_TASK TO COMPLETE:_
Copy out all lines bearing the word "When" from the listing below.

_LISTED RECORDS:_
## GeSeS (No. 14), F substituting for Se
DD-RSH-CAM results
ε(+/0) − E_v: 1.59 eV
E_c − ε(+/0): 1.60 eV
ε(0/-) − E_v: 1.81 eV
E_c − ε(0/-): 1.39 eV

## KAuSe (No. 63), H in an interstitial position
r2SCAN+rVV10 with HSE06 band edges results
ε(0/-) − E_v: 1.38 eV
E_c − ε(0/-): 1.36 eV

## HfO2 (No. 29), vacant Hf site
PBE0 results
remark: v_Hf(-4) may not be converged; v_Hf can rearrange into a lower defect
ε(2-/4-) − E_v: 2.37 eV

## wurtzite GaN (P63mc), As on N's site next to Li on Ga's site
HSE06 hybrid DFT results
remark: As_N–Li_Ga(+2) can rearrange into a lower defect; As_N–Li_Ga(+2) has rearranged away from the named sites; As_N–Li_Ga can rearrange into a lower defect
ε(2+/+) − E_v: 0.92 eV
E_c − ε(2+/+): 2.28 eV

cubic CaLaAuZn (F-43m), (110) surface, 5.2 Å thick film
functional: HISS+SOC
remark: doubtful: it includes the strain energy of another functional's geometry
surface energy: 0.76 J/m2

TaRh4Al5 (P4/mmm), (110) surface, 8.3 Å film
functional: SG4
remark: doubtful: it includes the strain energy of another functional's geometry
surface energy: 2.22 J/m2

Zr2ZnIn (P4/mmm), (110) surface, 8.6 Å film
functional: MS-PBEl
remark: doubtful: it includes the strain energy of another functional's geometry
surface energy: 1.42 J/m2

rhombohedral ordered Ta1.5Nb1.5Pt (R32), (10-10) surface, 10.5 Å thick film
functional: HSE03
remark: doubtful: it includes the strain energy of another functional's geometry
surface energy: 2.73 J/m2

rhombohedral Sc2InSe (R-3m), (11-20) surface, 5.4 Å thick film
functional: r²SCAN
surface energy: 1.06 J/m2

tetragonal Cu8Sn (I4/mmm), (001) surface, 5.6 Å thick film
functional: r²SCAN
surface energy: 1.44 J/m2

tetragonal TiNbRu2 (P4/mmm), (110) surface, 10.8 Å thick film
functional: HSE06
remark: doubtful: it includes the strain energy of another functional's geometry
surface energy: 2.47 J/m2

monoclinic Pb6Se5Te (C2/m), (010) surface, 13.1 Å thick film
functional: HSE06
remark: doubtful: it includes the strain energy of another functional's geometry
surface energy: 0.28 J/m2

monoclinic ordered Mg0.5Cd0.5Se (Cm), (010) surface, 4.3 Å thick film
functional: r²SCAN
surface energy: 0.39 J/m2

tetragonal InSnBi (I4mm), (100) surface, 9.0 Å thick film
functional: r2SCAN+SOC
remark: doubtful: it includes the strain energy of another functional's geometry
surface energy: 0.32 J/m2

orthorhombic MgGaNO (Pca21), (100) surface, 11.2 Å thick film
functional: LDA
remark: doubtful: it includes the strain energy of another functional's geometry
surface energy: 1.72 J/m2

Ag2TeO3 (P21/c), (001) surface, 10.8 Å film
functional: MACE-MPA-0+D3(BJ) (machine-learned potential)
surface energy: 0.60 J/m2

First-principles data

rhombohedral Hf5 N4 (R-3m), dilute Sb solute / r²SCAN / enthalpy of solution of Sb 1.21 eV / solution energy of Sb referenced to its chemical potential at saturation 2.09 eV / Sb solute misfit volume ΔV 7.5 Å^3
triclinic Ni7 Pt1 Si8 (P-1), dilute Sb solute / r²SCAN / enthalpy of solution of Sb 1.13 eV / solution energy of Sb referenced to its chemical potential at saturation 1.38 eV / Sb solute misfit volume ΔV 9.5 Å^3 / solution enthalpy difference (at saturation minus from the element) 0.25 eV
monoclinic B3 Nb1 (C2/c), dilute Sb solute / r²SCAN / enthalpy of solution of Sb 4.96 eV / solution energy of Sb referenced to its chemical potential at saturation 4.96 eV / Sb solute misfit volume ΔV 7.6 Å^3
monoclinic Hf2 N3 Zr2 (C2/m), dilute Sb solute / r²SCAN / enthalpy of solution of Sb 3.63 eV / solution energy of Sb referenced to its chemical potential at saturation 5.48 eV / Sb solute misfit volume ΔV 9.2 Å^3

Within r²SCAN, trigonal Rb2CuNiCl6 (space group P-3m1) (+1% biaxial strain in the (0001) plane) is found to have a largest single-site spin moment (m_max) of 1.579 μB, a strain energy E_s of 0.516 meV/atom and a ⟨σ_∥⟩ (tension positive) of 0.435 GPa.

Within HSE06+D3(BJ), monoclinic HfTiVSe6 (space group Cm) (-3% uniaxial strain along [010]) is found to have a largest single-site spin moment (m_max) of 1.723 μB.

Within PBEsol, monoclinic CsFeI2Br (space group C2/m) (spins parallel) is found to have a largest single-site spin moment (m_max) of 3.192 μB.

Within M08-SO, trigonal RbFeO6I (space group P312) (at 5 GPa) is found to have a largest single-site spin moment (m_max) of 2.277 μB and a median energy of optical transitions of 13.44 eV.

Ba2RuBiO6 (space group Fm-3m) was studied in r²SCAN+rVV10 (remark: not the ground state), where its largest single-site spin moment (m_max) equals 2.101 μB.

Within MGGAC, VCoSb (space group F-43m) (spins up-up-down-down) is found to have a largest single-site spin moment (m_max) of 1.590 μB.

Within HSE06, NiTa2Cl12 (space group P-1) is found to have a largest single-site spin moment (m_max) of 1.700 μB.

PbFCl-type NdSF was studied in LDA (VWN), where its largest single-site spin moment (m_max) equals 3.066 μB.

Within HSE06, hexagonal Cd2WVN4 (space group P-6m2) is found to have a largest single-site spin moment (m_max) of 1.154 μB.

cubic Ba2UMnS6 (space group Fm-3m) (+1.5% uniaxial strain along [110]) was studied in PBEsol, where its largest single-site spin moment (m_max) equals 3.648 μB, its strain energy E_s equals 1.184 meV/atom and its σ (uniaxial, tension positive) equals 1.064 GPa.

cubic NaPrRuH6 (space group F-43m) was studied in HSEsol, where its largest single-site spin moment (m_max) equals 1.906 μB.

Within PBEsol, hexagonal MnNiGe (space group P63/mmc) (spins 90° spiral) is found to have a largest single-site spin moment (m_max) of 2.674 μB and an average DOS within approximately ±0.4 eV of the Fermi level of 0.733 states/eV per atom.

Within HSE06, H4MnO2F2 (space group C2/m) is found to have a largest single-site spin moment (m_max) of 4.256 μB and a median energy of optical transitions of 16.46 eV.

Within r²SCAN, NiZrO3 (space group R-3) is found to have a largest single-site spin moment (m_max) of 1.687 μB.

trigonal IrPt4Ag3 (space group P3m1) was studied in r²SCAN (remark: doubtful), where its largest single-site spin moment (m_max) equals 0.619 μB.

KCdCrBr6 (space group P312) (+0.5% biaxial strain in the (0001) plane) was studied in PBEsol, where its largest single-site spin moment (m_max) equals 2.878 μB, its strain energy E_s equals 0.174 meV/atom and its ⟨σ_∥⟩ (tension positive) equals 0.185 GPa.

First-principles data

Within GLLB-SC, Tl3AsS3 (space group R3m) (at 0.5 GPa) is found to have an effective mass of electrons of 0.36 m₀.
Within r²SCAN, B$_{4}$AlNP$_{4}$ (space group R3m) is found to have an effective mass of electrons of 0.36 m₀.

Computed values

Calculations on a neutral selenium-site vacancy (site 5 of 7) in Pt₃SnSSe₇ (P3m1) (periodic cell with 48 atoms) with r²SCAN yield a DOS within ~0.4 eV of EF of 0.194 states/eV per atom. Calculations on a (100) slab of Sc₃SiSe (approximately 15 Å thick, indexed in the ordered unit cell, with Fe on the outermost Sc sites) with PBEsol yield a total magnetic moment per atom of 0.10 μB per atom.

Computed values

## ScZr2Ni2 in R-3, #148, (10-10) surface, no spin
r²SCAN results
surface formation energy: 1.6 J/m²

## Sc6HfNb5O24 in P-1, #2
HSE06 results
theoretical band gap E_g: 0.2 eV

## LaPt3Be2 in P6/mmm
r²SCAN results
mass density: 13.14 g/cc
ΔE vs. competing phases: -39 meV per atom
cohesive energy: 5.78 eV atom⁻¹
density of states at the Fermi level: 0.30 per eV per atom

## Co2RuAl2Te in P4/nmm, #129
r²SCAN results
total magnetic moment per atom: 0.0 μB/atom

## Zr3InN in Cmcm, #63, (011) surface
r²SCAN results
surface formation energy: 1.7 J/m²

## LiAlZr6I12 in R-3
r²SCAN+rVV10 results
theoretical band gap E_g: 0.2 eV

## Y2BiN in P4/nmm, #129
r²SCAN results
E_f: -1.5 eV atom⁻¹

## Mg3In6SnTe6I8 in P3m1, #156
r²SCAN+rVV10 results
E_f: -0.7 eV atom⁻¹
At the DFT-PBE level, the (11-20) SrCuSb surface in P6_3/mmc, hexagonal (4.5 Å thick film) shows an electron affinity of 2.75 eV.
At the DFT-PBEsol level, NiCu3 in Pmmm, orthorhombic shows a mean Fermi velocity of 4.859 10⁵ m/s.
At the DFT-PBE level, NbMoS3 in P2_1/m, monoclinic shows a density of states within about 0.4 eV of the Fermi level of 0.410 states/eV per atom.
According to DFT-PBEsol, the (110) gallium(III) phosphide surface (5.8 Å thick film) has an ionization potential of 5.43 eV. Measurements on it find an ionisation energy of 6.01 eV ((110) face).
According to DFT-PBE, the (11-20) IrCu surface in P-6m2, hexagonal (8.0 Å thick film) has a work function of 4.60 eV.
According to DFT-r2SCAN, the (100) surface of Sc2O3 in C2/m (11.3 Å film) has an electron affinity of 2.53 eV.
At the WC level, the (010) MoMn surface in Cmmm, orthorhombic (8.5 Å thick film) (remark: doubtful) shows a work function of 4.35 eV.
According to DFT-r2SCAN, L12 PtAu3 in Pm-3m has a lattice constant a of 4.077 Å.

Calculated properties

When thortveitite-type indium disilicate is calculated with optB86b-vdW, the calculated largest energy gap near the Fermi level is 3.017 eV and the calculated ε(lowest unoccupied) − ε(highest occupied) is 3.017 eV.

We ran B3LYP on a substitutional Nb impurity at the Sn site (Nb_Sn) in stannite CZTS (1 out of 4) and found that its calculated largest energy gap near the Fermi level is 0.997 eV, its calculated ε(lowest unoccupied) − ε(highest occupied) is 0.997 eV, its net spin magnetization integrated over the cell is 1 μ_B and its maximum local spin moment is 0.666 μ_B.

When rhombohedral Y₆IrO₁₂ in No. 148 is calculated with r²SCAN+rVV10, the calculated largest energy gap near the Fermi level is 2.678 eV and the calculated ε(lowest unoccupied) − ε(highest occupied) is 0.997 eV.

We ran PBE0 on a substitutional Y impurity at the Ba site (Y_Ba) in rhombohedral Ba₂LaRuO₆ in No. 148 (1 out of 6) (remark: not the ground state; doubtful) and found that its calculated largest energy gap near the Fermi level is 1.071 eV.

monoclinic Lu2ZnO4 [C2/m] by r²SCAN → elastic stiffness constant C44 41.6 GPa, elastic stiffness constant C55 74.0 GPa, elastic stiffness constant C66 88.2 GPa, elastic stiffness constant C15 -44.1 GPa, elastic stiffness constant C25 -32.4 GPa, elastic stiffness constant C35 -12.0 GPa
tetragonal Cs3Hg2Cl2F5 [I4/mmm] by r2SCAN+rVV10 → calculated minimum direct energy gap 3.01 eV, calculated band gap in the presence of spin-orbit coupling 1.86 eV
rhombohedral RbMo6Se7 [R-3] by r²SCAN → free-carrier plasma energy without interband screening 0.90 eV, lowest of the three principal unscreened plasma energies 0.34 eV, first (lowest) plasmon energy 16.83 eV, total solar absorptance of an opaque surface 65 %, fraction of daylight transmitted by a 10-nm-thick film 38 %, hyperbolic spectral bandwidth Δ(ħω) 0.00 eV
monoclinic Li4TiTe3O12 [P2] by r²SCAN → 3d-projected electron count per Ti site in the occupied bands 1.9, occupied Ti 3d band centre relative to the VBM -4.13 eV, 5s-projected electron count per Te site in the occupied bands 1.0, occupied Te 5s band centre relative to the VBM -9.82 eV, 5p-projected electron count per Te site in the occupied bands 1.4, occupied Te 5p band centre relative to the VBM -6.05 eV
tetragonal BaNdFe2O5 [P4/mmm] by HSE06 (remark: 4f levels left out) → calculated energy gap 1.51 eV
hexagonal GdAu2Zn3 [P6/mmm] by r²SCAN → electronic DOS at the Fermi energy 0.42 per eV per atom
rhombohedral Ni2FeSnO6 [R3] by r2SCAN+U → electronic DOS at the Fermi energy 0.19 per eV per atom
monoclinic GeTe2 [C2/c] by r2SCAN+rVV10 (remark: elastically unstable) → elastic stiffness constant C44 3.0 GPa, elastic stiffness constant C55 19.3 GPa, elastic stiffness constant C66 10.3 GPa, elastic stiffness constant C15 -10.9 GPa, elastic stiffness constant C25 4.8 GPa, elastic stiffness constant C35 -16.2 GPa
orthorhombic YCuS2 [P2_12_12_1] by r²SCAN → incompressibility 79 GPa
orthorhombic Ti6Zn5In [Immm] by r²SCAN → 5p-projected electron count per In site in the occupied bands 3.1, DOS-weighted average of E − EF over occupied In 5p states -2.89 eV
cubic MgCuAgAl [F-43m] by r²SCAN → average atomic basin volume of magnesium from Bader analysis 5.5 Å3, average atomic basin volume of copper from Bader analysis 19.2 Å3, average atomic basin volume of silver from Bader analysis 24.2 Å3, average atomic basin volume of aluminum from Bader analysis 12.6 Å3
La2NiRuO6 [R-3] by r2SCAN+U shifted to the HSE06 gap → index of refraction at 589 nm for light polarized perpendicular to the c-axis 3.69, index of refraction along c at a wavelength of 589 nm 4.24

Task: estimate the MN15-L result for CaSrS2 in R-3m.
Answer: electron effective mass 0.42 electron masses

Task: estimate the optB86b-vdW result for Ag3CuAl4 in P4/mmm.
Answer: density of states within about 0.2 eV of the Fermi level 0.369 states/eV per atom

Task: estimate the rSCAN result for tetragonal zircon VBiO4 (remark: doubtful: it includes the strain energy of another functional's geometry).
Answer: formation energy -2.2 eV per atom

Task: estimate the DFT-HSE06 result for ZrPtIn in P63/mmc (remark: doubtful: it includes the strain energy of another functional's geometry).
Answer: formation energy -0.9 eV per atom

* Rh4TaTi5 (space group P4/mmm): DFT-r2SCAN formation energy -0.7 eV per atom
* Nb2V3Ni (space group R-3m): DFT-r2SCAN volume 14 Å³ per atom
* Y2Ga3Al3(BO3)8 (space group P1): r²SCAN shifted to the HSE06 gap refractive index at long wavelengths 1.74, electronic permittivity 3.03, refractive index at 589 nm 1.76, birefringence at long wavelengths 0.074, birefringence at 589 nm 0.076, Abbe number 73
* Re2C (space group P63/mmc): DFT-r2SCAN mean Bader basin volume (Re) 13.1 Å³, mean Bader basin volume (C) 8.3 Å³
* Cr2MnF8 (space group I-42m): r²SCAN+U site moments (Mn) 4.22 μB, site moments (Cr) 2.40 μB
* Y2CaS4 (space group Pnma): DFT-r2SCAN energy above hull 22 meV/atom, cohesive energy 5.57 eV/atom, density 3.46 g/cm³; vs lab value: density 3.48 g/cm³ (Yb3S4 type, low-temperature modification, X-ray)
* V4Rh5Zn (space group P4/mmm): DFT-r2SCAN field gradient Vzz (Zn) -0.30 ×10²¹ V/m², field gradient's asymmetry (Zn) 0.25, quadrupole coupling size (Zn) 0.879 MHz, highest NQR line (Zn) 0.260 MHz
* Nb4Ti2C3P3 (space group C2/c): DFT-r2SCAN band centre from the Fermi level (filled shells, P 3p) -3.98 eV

_ANSWER FOR THE TASK:_
When thortveitite-type indium disilicate is calculated with optB86b-vdW, the calculated largest energy gap near the Fermi level is 3.017 eV and the calculated ε(lowest unoccupied) − ε(highest occupied) is 3.017 eV.
When rhombohedral Y₆IrO₁₂ in No. 148 is calculated with r²SCAN+rVV10, the calculated largest energy gap near the Fermi level is 2.678 eV and the calculated ε(lowest unoccupied) − ε(highest occupied) is 0.997 eV.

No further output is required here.